* [INSTRUCTIONS TO FOLLOW] Using the song notes, explain in one to three sentences why the speaker of the German poem goes every evening despite having resolved not to.

* [EXERCISE TEXT]
□ □ □ □

3:18 [m. 62]--The piano postlude uses the same material as the interlude after stanza 1.  The melody has been transferred to the right hand, which plays in full harmony, including the pervasive sixths.  The left hand has the triplets, which again are thumping responses to low bass notes.  As in the previous interlude, the “Neapolitan” harmony of G-flat major, just heard in its minor version at the end of stanza 4, is prevalent.  The postlude is louder than the interlude, and reaches a rich final cadence in the home key, with three descending F-minor chords over the continuing triplets and a bare low fifth after the last chord.
3:55--END OF SONG [67 mm.]


2. “Nicht mehr zu dir zu gehen” (“To visit you no longer”).  Text by Georg Friedrich Daumer, adapted from a Czech folk poem.  Langsam (Slowly).  Ternary form (ABA).  D MINOR, 3/2 time (High key F minor).

German Text:
Nicht mehr zu dir zu gehen
Beschloß ich und beschwor ich,
Und gehe jeden Abend,
Denn jede Kraft und jeden Halt verlor ich.

Ich möchte nicht mehr leben,
Möcht’ augenblicks verderben,
Und möchte doch auch leben
Für dich, mit dir, und nimmer, nimmer sterben.

Ach, rede, sprich ein Wort nur,
Ein einziges, ein klares;
Gib Leben oder Tod mir,
Nur dein Gefühl enthülle mir, dein wahres!

□ □ □ □

* [SUPPLIED DATA]
Calculated properties

DFT-PBEsol run on tetragonal Bi₂O₂Te (space group I4/mmm) (remark: without LO-TO splitting) finished: highest Γ-point phonon frequency = 394 cm-1
r2SCAN+D3(BJ)-ATM run on orthorhombic Al₄CO₄ (space group Cmc2₁), uniaxially strained by +2% along [010], zero transverse strain (remark: without LO-TO splitting) finished: highest Γ-point phonon frequency = 908 cm-1
DFT-PBEsol run on trigonal Cd₅MgS₅Se (space group P3m1) (remark: without LO-TO splitting) finished: highest Γ-point phonon frequency = 362 cm-1
DFT (LDA) run on NaLiH4O2BrI (space group Pm), at 4 GPa (remark: without LO-TO splitting) finished: highest Γ-point phonon frequency = 3301 cm-1
r2SCAN+D3(BJ) run on rutile GeO2 (space group P42/mnm), -1% uniaxial strain along [110] (remark: without LO-TO splitting) finished: highest Γ-point phonon frequency = 876 cm-1; vs experiment: unstrained GeO2 (rutile, P42/mnm): highest zone-centre phonon 870 cm⁻¹ (single crystal, B2g, Raman)
PBEsol+D3(BJ) run on orthorhombic RbNa₂P (space group Pmmn) (remark: without LO-TO splitting) finished: highest Γ-point phonon frequency = 250 cm-1
DFT-r2SCAN run on BaAg3Ge (space group I4mm) (remark: without LO-TO splitting) finished: highest Γ-point phonon frequency = 186 cm-1
SevenNet-l3i5+D3(BJ) (machine-learned potential) run on stannite-type Cu₂HgSnSe₄ (remark: without LO-TO splitting) finished: highest Γ-point phonon frequency = 224 cm-1
SevenNet-l3i5 (machine-learned potential) run on orthorhombic Zn₄SSe₂Te (space group Cmmm) (remark: without LO-TO splitting) finished: highest Γ-point phonon frequency = 175 cm-1
GAM run on rhombohedral Ga₃AlAs₃Sb (space group R3m), +2.4% shear, axes [0001] and [1-100] (remark: without LO-TO splitting) finished: highest Γ-point phonon frequency = 313 cm-1
MACE-MPA-0 (machine-learned potential) run on tetragonal Mg₃PtZn₂ (space group P4/mmm) (remark: without LO-TO splitting) finished: highest Γ-point phonon frequency = 280 cm-1
HSE12s run on cubic Zn₂Si (space group Fm-3m) (remark: without LO-TO splitting) finished: highest Γ-point phonon frequency = 230 cm-1
MACE-MPA-0 (machine-learned potential) run on tetragonal Y₃AuZn₂ (space group P4/mmm) (remark: without LO-TO splitting) finished: highest Γ-point phonon frequency = 132 cm-1
DFT-PBEsol run on tetragonal Mg₂Cd₃Te₅ (space group I-4m2), uniaxially strained by +2.4% along [100], zero transverse strain (remark: without LO-TO splitting) finished: highest Γ-point phonon frequency = 266 cm-1
DFT-PBEsol run on Na2SiSeO6 (space group R3), +1.5% biaxial strain in the (11-20) plane (remark: without LO-TO splitting) finished: highest Γ-point phonon frequency = 749 cm-1
DFT-r2SCAN run on MgC2 (space group P42/mnm) (remark: without LO-TO splitting) finished: highest Γ-point phonon frequency = 1978 cm-1
rev-vdW-DF2 run on TaNi3 (space group Pm-3m) (remark: without LO-TO splitting) finished: highest Γ-point phonon frequency = 235 cm-1
DFT-PBEsol run on trigonal Ba₂SrZr₃O₉ (space group P3m1) (remark: without LO-TO splitting) finished: highest Γ-point phonon frequency = 800 cm-1
DFT-r2SCAN run on trigonal YHgO₆I (space group P312), in the AcHgO₆I lattice (remark: without LO-TO splitting) finished: highest Γ-point phonon frequency = 627 cm-1
WC run on tetragonal SnPb₂CGe₂ (space group I-4m2) (remark: without LO-TO splitting) finished: highest Γ-point phonon frequency = 403 cm-1
DFT-r2SCAN run on cubic Ca₃PBr₃ (space group Pm-3m), uniaxial [001] strain of -1.5% (remark: without LO-TO splitting) finished: highest Γ-point phonon frequency = 250 cm-1
DFT-r2SCAN run on tetrataenite (NiFe), uniaxial [100] strain of +3% (remark: without LO-TO splitting) finished: highest Γ-point phonon frequency = 303 cm-1
DFT-r2SCAN run on orthorhombic Nb₂Pt₃ (space group Immm) (remark: without LO-TO splitting) finished: highest Γ-point phonon frequency = 219 cm-1
PET-MAD-S 1.6 (machine-learned potential) run on V3Pd2 (space group I4/mmm) (remark: without LO-TO splitting) finished: highest Γ-point phonon frequency = 329 cm-1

{"formula": "MgGa2SnN4", "sg": "Pc", "xc": "an optimally tuned hybrid with spin-orbit coupling", "calculated band gap E_g [eV]": 2.80}
{"formula": "Cu2B2TeSe3", "sg": "C2", "xc": "HSE06", "calculated band gap E_g [eV]": 2.06}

Computed values

An Au substitutional on Ag (AuAg) (site 3 of 3) in Ag3P11 (space group Cm, monoclinic) (substituted fraction x = 1/6) was studied in LC-ωPBE, where its computed largest E_g near the Fermi energy equals 5.736 eV and its computed electronic gap between occupied and empty levels equals 5.736 eV.
Within r2SCANh, a C substitutional on Ge (CGe) (site 3 of 5) in SnGe5Si8 (space group Imm2, orthorhombic) (substituted fraction x = 1/10) is found to have a computed largest E_g near the Fermi energy of 0.823 eV and a computed electronic gap between occupied and empty levels of 0.823 eV.
A F substitutional on O (FO) in MoOCl4 (space group I4, tetragonal) (substituted fraction x = 1/4) was studied in DFT (LDA), where its computed largest E_g near the Fermi energy equals 1.081 eV.
Within DFT-HSE06, N substituting for C (site 1 of 4) in Si8C7Ge (space group Amm2) (1 in 14) is found to have a computed largest E_g near the Fermi energy of 0.296 eV and a computed electronic gap between occupied and empty levels of 0.000 eV.
Within DFT-HSE06, a neutral S vacancy defect (VS) in KCuS (space group P63/mmc, hexagonal) (24-atom host supercell) is found to have a computed largest E_g near the Fermi energy of 1.888 eV and a computed electronic gap between occupied and empty levels of 1.888 eV.
A Li substitutional on Si (LiSi) (6-fold site) in BaSi4O9 (space group P-6c2, hexagonal) (substituted fraction x = 1/8) was studied in HSE12s, where its computed largest E_g near the Fermi energy equals 4.830 eV, its computed electronic gap between occupied and empty levels equals 0.000 eV, its total magnetization of the cell equals 3 Bohr magnetons and its maximum site-projected spin moment equals 0.413 Bohr magnetons.
Within HSEsol, SrRuFeO6 (space group P312) is found to have a computed largest E_g near the Fermi energy of 1.676 eV, a computed electronic gap between occupied and empty levels of 1.676 eV and a maximum site-projected spin moment of 2.734 Bohr magnetons.
Hf2ZrN4 (space group Cmcm) was studied in HISS, where its computed largest E_g near the Fermi energy equals 1.132 eV and its computed electronic gap between occupied and empty levels equals 1.132 eV.
Within RS-DDH, a Mn substitutional on P (MnP) (site 2 of 2) in orthorhombic CdP2 (substituted fraction x = 1/16) is found to have a computed largest E_g near the Fermi energy of 1.118 eV, a computed electronic gap between occupied and empty levels of 1.118 eV, a total magnetization of the cell of 4 Bohr magnetons and a maximum site-projected spin moment of 3.937 Bohr magnetons. When undoped CdP2 (P43212) is measured, the band gap is 2.06 eV (single crystal, 300 K).
Within PBEsol0, Re substituting for Al (4-fold site) in θ-Al2O3 (space group C2/m) (1 in 12) is found to have a computed largest E_g near the Fermi energy of 3.568 eV, a computed electronic gap between occupied and empty levels of 3.568 eV, a total magnetization of the cell of 2 Bohr magnetons and a maximum site-projected spin moment of 1.767 Bohr magnetons. When undoped Al2O3 (θ, C2/m) is measured, the band gap is 7.4 eV.
An Al substitutional on B (AlB) in NaBH4 (space group P42/nmc, tetragonal) (substituted fraction x = 1/8) was studied in DFT-PBEsol, where its computed largest E_g near the Fermi energy equals 5.622 eV and its computed electronic gap between occupied and empty levels equals 5.622 eV.
Within DFT-r2SCAN, a neutral N vacancy (next to 3 Ga and 1 In) in InGa6AlN8 (space group F-43m) (32-atom cell) (remark: doubtful: the moment doesn't fit the electron count, so bands are partly filled on this k-mesh) is found to have a computed largest E_g near the Fermi energy of 1.626 eV and a computed electronic gap between occupied and empty levels of 0.000 eV.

□ □ □ □

* [SOLUTION TO THIS EXERCISE] The speaker goes every evening because all strength and all support have been lost, as the line "Denn jede Kraft und jeden Halt verlor ich" states. This happens even though the speaker had resolved and sworn to go no more.